Strauss asserted that "the crisis of the West consists in the West's having become uncertain of its purpose". His solution was a restoration of the vital ideas and faith that in the past had sustained the moral purpose of the West. The Greek classics (classical republican and modern republican), political philosophy and the Judeo-Christian heritage are the essentials of the Great Tradition in Strauss's work.[35][36] Strauss emphasized the spirit of the Greek classics and Thomas G. West (1991) argues that for Strauss the American Founding Fathers were correct in their understanding of the classics in their principles of justice.[37]

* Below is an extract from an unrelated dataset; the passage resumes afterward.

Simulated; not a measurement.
{"formula": "Pr2Ta2O7Cl2", "space_group": "C2/m", "property": "electric field gradients and quadrupole couplings", "method": {"name": "r²SCAN", "program": "our DFT code", "known_error": "In our tests on 74 crystals, 83 quadrupole couplings of various elements lay typically 10% from the measured ones, and within 25% four times in five, though small ones can be far off."}, "notes": ["The gradients are for atoms at rest. Vzz is the tensor's principal value of largest size. A coupling is the size of eQVzz/h, for the isotope's tabulated quadrupole moment Q (Stone, IAEA, INDC(NDS)-0833, 2021). A site's number counts its element's sites in the structure's order.", "Spin–orbit coupling is left out, which can move the gradients at and beside Ta. In our tests it moved some heavy elements' by next to nothing, and Bi's in Bi₂Se₃ by over half.", "Any hyperfine field from the 4f moments of Pr is left out.", "The remaining notes are on the crystal's structure and ground state.", "Pr is calculated as trivalent, with its 4f electrons held in the core, so their moment and levels are left out. Its PAW file is pslibrary's, regenerated with an added f projector that was set by agreement with VASP.", "Pr's filled 4f level can really lie above the anions' bands, and narrow the gap greatly.", "The gap in r²SCAN is usually too narrow, unless a real 4f level lies inside it.", "The ground state's values with spin–orbit coupling are our DFT code's without it, plus the changes that VASP finds in r²SCAN, since our DFT code can't add it with our PAW files that hold 4f electrons in the core."], "values": {"sites": {"Pr": {"Vzz_1e21_V_per_m2": null}, "Ta": {"Vzz_1e21_V_per_m2": 16.5, "asymmetry": 0.23, "isotope": "181Ta", "quadrupole_coupling_size_MHz": 1264, "highest_NQR_line_MHz": 269}, "O1": {"Vzz_1e21_V_per_m2": 2.74, "asymmetry": 0.09, "isotope": "17O", "quadrupole_coupling_size_MHz": 1.69, "highest_NQR_line_MHz": 0.507}, "O2": {"Vzz_1e21_V_per_m2": 0.86, "asymmetry": 0.45, "isotope": "17O", "quadrupole_coupling_size_MHz": 0.535, "highest_NQR_line_MHz": 0.155}, "O3": {"Vzz_1e21_V_per_m2": 2.52, "asymmetry": 0.63, "isotope": "17O", "quadrupole_coupling_size_MHz": 1.56, "highest_NQR_line_MHz": 0.44}, "O4": {"Vzz_1e21_V_per_m2": -3.04, "asymmetry": 0.76, "isotope": "17O", "quadrupole_coupling_size_MHz": 1.88, "highest_NQR_line_MHz": 0.518}, "Cl": {"Vzz_1e21_V_per_m2": 3.31, "asymmetry": 0.77, "Vzz_axis": "at 39° to its shortest bond (to Pr)", "isotope": "35Cl", "quadrupole_coupling_size_MHz": 6.54, "highest_NQR_line_MHz": 3.58}}}, "structure": {"cell": {"a": 15.475, "b": 3.936, "c": 6.938, "beta": 113.48}, "sites": [["Pr", "4i", 0.3093, 0, 0.3353], ["Ta", "4i", 0.0342, 0, 0.2967], ["O", "2a", 0, 0, 0], ["O", "4i", 0.0802, 0, 0.6518], ["O", "4i", 0.1729, 0, 0.4278], ["O", "4i", 0.4565, 0, 0.6665], ["Cl", "4i", 0.3224, 0, 0.9326]], "relaxed_in": "r²SCAN", "starting_structure": "a calculated one from the Materials Project"}, "ground_state": {"method": "r²SCAN", "program": "our DFT code", "energy_above_hull_meV_per_atom": 0, "magnetic_order_without_4f_moments": "none"}, "notes_on_the_results": {"notes": ["In 10²¹ V/m², Vzz comes out as +2.96 (asymmetry 0.50) at Pr. That isn't given as a value, since the 4f electrons are frozen as a round shell, which leaves out their own gradient.", "By Löwdin's projections, Cl's p orbital along the axis of Vzz holds 1.78 electrons, and the two across it 1.85 each on average. These counts move charge from anions to cations, so they compare only between sites with like neighbours, and to about 0.03 electron. In our tests an imbalance of under 0.2 electron followed the gradient poorly."]}, "run_times": {"this_property": ["Our DFT code, r²SCAN single point with electric field gradients (13 atoms, 200 k-points): 20 s on 4 vCPUs (AMD EPYC).", "Our DFT code, r²SCAN single point (13 atoms, 200 k-points): 28 s on 4 vCPUs (AMD EPYC).", "Together these used 3.2 vCPU-minutes."]}}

For Strauss, political community is defined by convictions about justice and happiness rather than by sovereignty and force. A classical liberal, he repudiated the philosophy of John Locke as a bridge to 20th-century historicism and nihilism and instead defended liberal democracy as closer to the spirit of the classics than other modern regimes.[38] For Strauss, the American awareness of ineradicable evil in human nature and hence the need for morality, was a beneficial outgrowth of the pre-modern Western tradition.[39] O'Neill (2009) notes that Strauss wrote little about American topics, but his students wrote a great deal and that Strauss's influence caused his students to reject historicism and positivism as morally relativist positions.[40] They instead promoted a so-called Aristotelian perspective on America that produced a qualified defense of its liberal constitutionalism.[41] Strauss's emphasis on moral clarity led the Straussians to develop an approach to international relations that Catherine and Michael Zuckert (2008) call Straussian Wilsonianism (or Straussian idealism), the defense of liberal democracy in the face of its vulnerability.[40][42]

Strauss influenced The Weekly Standard editor Bill Kristol, William Bennett, Newt Gingrich, Antonin Scalia and Clarence Thomas, as well as Paul Wolfowitz.[43][44]

Jeane Kirkpatrick[edit]

Jeane Kirkpatrick

A theory of neoconservative foreign policy during the final years of the Cold War was articulated by Jeane Kirkpatrick in "Dictatorships and Double Standards",[45] published in Commentary Magazine during November 1979. Kirkpatrick criticized the foreign policy of Jimmy Carter, which endorsed détente with the Soviet Union. She later served the Reagan Administration as Ambassador to the United Nations.[46]

Skepticism towards democracy promotion[edit]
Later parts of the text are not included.